Your goal: For the entries below, the result should be an exact transcription of the lines from the one with "A: The ΔE_f is -0.12 eV atom⁻¹." up to and including the one with "23. In₂GaPAs₂(112̄0) surface", and only those.

Data under study:
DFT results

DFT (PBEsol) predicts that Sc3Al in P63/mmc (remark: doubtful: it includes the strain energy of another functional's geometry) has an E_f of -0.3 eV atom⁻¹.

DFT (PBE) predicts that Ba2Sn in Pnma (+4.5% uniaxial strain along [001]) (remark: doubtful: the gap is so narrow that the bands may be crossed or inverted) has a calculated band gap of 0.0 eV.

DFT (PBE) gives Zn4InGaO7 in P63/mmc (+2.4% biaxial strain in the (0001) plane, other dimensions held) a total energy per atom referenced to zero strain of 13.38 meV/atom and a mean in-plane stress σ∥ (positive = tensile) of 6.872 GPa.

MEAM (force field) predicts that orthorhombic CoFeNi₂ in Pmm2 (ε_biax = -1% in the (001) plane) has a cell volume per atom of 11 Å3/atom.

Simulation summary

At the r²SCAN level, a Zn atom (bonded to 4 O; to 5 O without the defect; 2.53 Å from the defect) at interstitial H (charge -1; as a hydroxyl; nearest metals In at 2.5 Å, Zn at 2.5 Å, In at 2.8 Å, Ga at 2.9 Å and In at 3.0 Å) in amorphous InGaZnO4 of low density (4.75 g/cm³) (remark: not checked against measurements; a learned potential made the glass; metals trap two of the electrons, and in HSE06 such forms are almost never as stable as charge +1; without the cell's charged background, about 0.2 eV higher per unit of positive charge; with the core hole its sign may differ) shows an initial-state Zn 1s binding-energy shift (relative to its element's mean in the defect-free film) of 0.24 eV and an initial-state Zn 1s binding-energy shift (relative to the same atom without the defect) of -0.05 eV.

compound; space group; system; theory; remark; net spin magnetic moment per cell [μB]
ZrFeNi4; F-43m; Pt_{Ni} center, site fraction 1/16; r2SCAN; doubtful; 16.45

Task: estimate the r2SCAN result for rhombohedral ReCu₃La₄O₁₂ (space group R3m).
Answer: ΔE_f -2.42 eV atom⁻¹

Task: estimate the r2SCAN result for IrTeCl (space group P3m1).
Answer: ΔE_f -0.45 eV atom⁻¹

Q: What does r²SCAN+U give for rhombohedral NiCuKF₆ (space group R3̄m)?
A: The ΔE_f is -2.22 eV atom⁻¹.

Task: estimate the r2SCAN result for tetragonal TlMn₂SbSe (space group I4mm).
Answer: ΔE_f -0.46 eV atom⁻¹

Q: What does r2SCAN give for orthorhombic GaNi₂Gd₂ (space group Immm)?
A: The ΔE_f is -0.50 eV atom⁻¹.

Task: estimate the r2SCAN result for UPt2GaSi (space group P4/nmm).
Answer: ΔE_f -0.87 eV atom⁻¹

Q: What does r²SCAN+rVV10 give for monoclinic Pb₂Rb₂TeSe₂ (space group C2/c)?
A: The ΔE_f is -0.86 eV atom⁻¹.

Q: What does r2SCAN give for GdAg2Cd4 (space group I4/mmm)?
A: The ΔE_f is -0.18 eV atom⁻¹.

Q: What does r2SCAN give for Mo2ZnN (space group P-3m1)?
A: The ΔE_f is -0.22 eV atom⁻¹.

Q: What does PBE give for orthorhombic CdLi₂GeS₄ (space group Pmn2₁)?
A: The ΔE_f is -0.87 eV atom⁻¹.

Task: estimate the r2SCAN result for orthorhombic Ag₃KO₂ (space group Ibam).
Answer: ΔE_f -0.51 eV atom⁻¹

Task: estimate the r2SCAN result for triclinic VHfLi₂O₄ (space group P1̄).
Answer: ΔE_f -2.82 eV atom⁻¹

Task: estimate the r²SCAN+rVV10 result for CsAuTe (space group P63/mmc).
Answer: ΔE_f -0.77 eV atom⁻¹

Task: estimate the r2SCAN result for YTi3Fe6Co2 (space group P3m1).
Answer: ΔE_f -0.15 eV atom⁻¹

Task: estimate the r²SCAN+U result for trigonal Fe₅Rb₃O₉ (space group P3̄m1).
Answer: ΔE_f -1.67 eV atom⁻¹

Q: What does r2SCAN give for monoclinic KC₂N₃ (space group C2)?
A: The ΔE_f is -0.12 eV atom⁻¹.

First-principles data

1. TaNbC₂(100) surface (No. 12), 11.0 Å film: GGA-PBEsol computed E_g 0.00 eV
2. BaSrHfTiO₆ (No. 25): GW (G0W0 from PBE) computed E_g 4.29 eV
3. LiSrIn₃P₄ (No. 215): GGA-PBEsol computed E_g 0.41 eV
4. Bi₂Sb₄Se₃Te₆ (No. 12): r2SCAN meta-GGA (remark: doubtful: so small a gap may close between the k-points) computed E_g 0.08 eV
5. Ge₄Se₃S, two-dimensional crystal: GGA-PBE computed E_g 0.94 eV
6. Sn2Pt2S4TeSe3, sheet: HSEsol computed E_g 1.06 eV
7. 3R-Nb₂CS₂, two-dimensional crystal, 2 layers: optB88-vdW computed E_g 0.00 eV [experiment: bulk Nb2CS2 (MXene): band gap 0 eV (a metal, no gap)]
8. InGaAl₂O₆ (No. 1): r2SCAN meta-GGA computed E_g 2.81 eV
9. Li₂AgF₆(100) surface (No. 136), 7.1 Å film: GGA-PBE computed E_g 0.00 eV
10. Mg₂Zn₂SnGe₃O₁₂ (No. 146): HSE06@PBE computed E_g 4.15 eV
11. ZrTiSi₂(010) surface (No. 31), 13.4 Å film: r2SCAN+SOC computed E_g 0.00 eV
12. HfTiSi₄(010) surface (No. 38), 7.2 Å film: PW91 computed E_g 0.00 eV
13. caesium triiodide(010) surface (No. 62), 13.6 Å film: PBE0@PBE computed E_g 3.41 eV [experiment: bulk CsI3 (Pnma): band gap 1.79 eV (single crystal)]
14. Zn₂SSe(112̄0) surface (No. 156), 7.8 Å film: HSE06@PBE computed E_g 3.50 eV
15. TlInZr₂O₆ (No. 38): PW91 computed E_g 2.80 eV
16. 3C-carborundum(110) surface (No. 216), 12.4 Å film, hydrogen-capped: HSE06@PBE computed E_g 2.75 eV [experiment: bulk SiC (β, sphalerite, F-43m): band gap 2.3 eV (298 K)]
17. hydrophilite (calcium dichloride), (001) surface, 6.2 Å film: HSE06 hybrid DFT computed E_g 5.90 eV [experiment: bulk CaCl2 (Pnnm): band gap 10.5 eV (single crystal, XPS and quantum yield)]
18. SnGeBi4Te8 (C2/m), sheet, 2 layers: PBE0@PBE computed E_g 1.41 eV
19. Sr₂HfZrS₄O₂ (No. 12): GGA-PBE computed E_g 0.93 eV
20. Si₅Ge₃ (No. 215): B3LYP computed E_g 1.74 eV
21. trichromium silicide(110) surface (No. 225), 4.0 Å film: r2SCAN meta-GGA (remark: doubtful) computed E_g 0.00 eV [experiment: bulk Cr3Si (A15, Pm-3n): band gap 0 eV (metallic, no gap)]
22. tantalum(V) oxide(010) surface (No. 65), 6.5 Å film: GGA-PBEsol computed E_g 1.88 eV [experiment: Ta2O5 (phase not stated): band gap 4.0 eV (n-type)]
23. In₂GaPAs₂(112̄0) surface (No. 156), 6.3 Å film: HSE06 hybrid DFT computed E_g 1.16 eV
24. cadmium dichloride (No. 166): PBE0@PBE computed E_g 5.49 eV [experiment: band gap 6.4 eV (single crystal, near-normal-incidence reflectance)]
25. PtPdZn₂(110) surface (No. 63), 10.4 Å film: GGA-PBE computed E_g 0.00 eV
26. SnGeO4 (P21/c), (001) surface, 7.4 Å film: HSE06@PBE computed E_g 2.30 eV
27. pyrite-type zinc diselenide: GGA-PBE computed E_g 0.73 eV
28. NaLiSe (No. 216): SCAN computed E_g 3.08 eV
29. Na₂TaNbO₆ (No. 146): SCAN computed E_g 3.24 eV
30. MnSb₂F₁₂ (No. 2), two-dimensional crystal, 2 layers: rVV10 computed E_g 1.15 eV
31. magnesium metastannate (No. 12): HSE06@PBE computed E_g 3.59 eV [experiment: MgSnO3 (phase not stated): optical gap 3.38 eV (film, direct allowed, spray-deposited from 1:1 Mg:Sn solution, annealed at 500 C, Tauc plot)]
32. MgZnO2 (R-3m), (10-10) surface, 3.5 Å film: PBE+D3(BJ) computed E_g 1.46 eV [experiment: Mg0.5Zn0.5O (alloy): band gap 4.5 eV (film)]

Result:
A: The ΔE_f is -0.12 eV atom⁻¹.

First-principles data

1. TaNbC₂(100) surface (No. 12), 11.0 Å film: GGA-PBEsol computed E_g 0.00 eV
2. BaSrHfTiO₆ (No. 25): GW (G0W0 from PBE) computed E_g 4.29 eV
3. LiSrIn₃P₄ (No. 215): GGA-PBEsol computed E_g 0.41 eV
4. Bi₂Sb₄Se₃Te₆ (No. 12): r2SCAN meta-GGA (remark: doubtful: so small a gap may close between the k-points) computed E_g 0.08 eV
5. Ge₄Se₃S, two-dimensional crystal: GGA-PBE computed E_g 0.94 eV
6. Sn2Pt2S4TeSe3, sheet: HSEsol computed E_g 1.06 eV
7. 3R-Nb₂CS₂, two-dimensional crystal, 2 layers: optB88-vdW computed E_g 0.00 eV [experiment: bulk Nb2CS2 (MXene): band gap 0 eV (a metal, no gap)]
8. InGaAl₂O₆ (No. 1): r2SCAN meta-GGA computed E_g 2.81 eV
9. Li₂AgF₆(100) surface (No. 136), 7.1 Å film: GGA-PBE computed E_g 0.00 eV
10. Mg₂Zn₂SnGe₃O₁₂ (No. 146): HSE06@PBE computed E_g 4.15 eV
11. ZrTiSi₂(010) surface (No. 31), 13.4 Å film: r2SCAN+SOC computed E_g 0.00 eV
12. HfTiSi₄(010) surface (No. 38), 7.2 Å film: PW91 computed E_g 0.00 eV
13. caesium triiodide(010) surface (No. 62), 13.6 Å film: PBE0@PBE computed E_g 3.41 eV [experiment: bulk CsI3 (Pnma): band gap 1.79 eV (single crystal)]
14. Zn₂SSe(112̄0) surface (No. 156), 7.8 Å film: HSE06@PBE computed E_g 3.50 eV
15. TlInZr₂O₆ (No. 38): PW91 computed E_g 2.80 eV
16. 3C-carborundum(110) surface (No. 216), 12.4 Å film, hydrogen-capped: HSE06@PBE computed E_g 2.75 eV [experiment: bulk SiC (β, sphalerite, F-43m): band gap 2.3 eV (298 K)]
17. hydrophilite (calcium dichloride), (001) surface, 6.2 Å film: HSE06 hybrid DFT computed E_g 5.90 eV [experiment: bulk CaCl2 (Pnnm): band gap 10.5 eV (single crystal, XPS and quantum yield)]
18. SnGeBi4Te8 (C2/m), sheet, 2 layers: PBE0@PBE computed E_g 1.41 eV
19. Sr₂HfZrS₄O₂ (No. 12): GGA-PBE computed E_g 0.93 eV
20. Si₅Ge₃ (No. 215): B3LYP computed E_g 1.74 eV
21. trichromium silicide(110) surface (No. 225), 4.0 Å film: r2SCAN meta-GGA (remark: doubtful) computed E_g 0.00 eV [experiment: bulk Cr3Si (A15, Pm-3n): band gap 0 eV (metallic, no gap)]
22. tantalum(V) oxide(010) surface (No. 65), 6.5 Å film: GGA-PBEsol computed E_g 1.88 eV [experiment: Ta2O5 (phase not stated): band gap 4.0 eV (n-type)]
23. In₂GaPAs₂(112̄0) surface (No. 156), 6.3 Å film: HSE06 hybrid DFT computed E_g 1.16 eV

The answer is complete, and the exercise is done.